Amazon Web Services announced that its next generation of GPU-powered Amazon EC2 P4d instances. The new GPU-powered instances deliver 3x faster performance, up to 60% lower cost, and 2.5x more GPU memory for machine learning training and HPC workloads when compared to P3 instances. It features 8 NVIDIA A100 Tensor Core GPUs and 400 Gbps of network bandwidth. With P4d instances with AWS’s Elastic Fabric Adapter and NVIDIA GPUDirect RDMA users will be able to P4d instances with EC2 UltraClusters capability.

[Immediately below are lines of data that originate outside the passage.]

Calculated properties

Compound  System  Theory  Remark  Result  experimental value
ZnSnSb$_{2}$(110)/InGaSb$_{2}$(100) [zincblende (110)] stack  -  r2SCAN+rVV10  not checked against measurements  ΔE$_{v}$ (ZnSnSb$_{2}$ relative to InGaSb$_{2}$) 0.03 eV; ΔE$_{c}$ (ZnSnSb$_{2}$ relative to InGaSb$_{2}$) 0.23 eV  -
I41/amd Sn(110) on I-42d AgInSe2(110)  -  r2SCAN+rVV10  -  shortest interatomic distance across the interface 2.66 angstrom; interface dipole -0.34 eV  -
Cr$_{2}$AlC(10$\bar{1}$0) contact to SrBi$_{2}$Ta$_{2}$O$_{9}$(110)  -  r2SCAN+rVV10 with HSE06 band edges  this method failed a lab check: a barrier's change between two metals on one substrate  n-type Schottky barrier height 0.18 eV; p-type Schottky barrier height 3.56 eV  -
a-Al$_{2}$O$_{3}$–Ir$_{3}$Ru interface  -  r2SCAN meta-GGA  a learned potential made the glass; this method failed a lab check: effective work function on HfO₂  Φ$_{m}$,eff 4.995 eV  -
YGe(010)/SrCaGe(001)  -  r2SCAN+rVV10  this method failed a lab check: work of separation  work of separation (WoS) 1.21 J m⁻²  -
ZnO(0001) with a ReO$_{3}$ overlayer  -  r2SCAN with HSE06 band edges  this method failed its lab check  n-type Schottky barrier height -0.65 eV; p-type Schottky barrier height 3.15 eV  -
CuAu(101)/ZnTiO$_{3}$(10$\bar{1}$4)  -  r2SCAN+rVV10 with HSE06 band edges  -  n-type Schottky barrier height 1.51 eV  -
NdPO$_{4}$(001)/Ag$_{3}$PS$_{4}$(100)  -  r2SCAN+rVV10  -  work of separation (WoS) 0.78 J m⁻²; shortest interatomic distance across the interface 2.39 angstrom; interface dipole -0.40 eV  -
R-3m Bi(0001) on Pm-3m LaZn(111)  -  r2SCAN+rVV10  -  work of separation (WoS) 1.82 J m⁻²; shortest interatomic distance across the interface 2.68 angstrom; work function of Bi minus that of LaZn 1.69 eV  -
NaNO$_{3}$(0001)/OsSb$_{2}$(110)  -  r2SCAN+rVV10  -  work of separation (WoS) 0.27 J m⁻²; shortest interatomic distance across the interface 2.55 angstrom; interface dipole 0.01 eV  -
Cd$_{0.9375}$Hg$_{0.0625}$S/AlSb$_{0.625}$As$_{0.375}$ interface (substrate: InP(110))  -  HSE06 + spin-orbit coupling  this method failed a lab check: barrier for electrons  ΔE$_{c}$ (AlSb0.625As0.375 relative to Cd0.9375Hg0.0625S) 0.957 eV  -
β-Ga$_{2}$O$_{3}$(010) with a Pd overlayer  -  r2SCAN with HSE06 band edges  this method failed its lab check  n-type Schottky barrier height 1.43 eV; p-type Schottky barrier height 2.76 eV  Pd on Ga2O3 (β): Schottky barrier for electrons = 1.28 eV (single crystal, (010) face, 300 K, C-V)
In0.125Al0.4375Ga0.4375P0.875Sb0.125/MgS0.875Te0.125 on Ge(110)  -  HSE06 + spin-orbit coupling  -  ΔE$_{v}$ (In$_{0.125}$Al$_{0.4375}$Ga$_{0.4375}$P$_{0.875}$Sb$_{0.125}$ relative to MgS$_{0.875}$Te$_{0.125}$) 1.465 eV; calculated energy gap of In$_{0.125}$Al$_{0.4375}$Ga$_{0.4375}$P$_{0.875}$Sb$_{0.125}$ 1.760 eV; calculated energy gap of MgS$_{0.875}$Te$_{0.125}$ 3.439 eV  -
a-Al$_{2}$O$_{3}$–crystalline Ir$_{3}$Ti interface  -  r2SCAN meta-GGA  a learned potential made the glass; this method failed its lab check  Φ$_{m}$,eff 4.888 eV  -
bilayer LuAgP2Se6  -  r2SCAN+rVV10  this method failed a lab check: work of separation  reversible work of separation per unit interface area 0.255 J m⁻²  -
InAlP$_{2}$(001) with a Ca overlayer  -  r2SCAN meta-GGA  -  interfacial energy γ -2.59 J m⁻²  -
Ge(100)/ZnSnP$_{2}$(100) stack, coincidence cell 2  -  r2SCAN+rVV10  this method missed its lab check  ΔE$_{v}$ (Ge relative to ZnSnP$_{2}$) 0.66 eV; ΔE$_{c}$ (Ge relative to ZnSnP$_{2}$) -0.26 eV  -
AlInN$_{2}$(010) [wurtzite (10-10)]/TlF(100)  -  r2SCAN+rVV10  -  work of separation (WoS) 0.57 J m⁻²; shortest interatomic distance across the interface 2.77 angstrom; interface dipole 0.73 eV  -
Rh(111)/graphite-structured C(0001)  -  r2SCAN+rVV10  -  interface spacing 2.24 angstrom  -
YPt$_{2}$(110)/LuRh$_{2}$(110)  -  r2SCAN+rVV10  -  work of separation (WoS) 4.37 J m⁻²; shortest interatomic distance across the interface 2.64 angstrom; work function of YPt$_{2}$ minus that of LuRh$_{2}$ -1.22 eV  -
Si(001)/Ti$_{5}$Si$_{3}$(10$\bar{1}$1) heterointerface with Ge atoms occupying Si sites  1.69×10¹⁴ atoms/cm²  r2SCAN meta-GGA  an idealized interface; this method failed its lab check  electron Schottky barrier height shift, doped minus undoped -0.01 eV  -
Si(110) with a Pt$_{2}$Ga$_{3}$ overlayer  -  r2SCAN with HSE06 band edges  this method failed its lab check  n-type Schottky barrier height 0.68 eV; p-type Schottky barrier height 0.44 eV  -
a-Al$_{2}$O$_{3}$–crystalline MgTa interface, interfacial oxygen 7 nm⁻²  -  r2SCAN meta-GGA  a learned potential made the glass; this method failed its lab check  Φ$_{m}$,eff 3.373 eV  -
Y$_{2}$Ge$_{2}$O$_{7}$(001)/BaS$_{3}$(001)  -  r2SCAN+rVV10  -  shortest interatomic distance across the interface 2.59 angstrom  -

Scale to over 4,000 A100 GPUs
EC2 UltraClusters also allows scaling P4d instances to over 4,000 A100 GPUs by making use of AWS-designed non-blocking petabit-scale networking infrastructure integrated with Amazon FSx for Lustre high-performance storage. It also offers on-demand access to supercomputing-class performance to accelerate machine learning training and HPC.
AWS Nitro System
Amazon’s new P4d instances are built on the AWS Nitro System, which is hardware and software designed by AWS. Nitro System enables AWS to deliver an ever-broadening selection of EC2 instances and configurations to users. It also offers performance that is indistinguishable from bare metal, providing fast storage and networking and ensuring more secure multi-tenancy. Dave Brown, Vice President, EC2, AWS, said,
“The pace at which our customers have used AWS services to build, train, and deploy machine learning applications has been extraordinary. At the same time, we have heard from those customers that they want an even lower-cost way to train their massive machine learning models. Now, with EC2 UltraClusters of P4d instances powered by NVIDIA’s latest A100 GPUs and petabit-scale networking, we’re making supercomputing-class performance available to virtually everyone, while reducing the time to train machine learning models by 3x, and lowering the cost to train by up to 60% compared to previous generation instances.”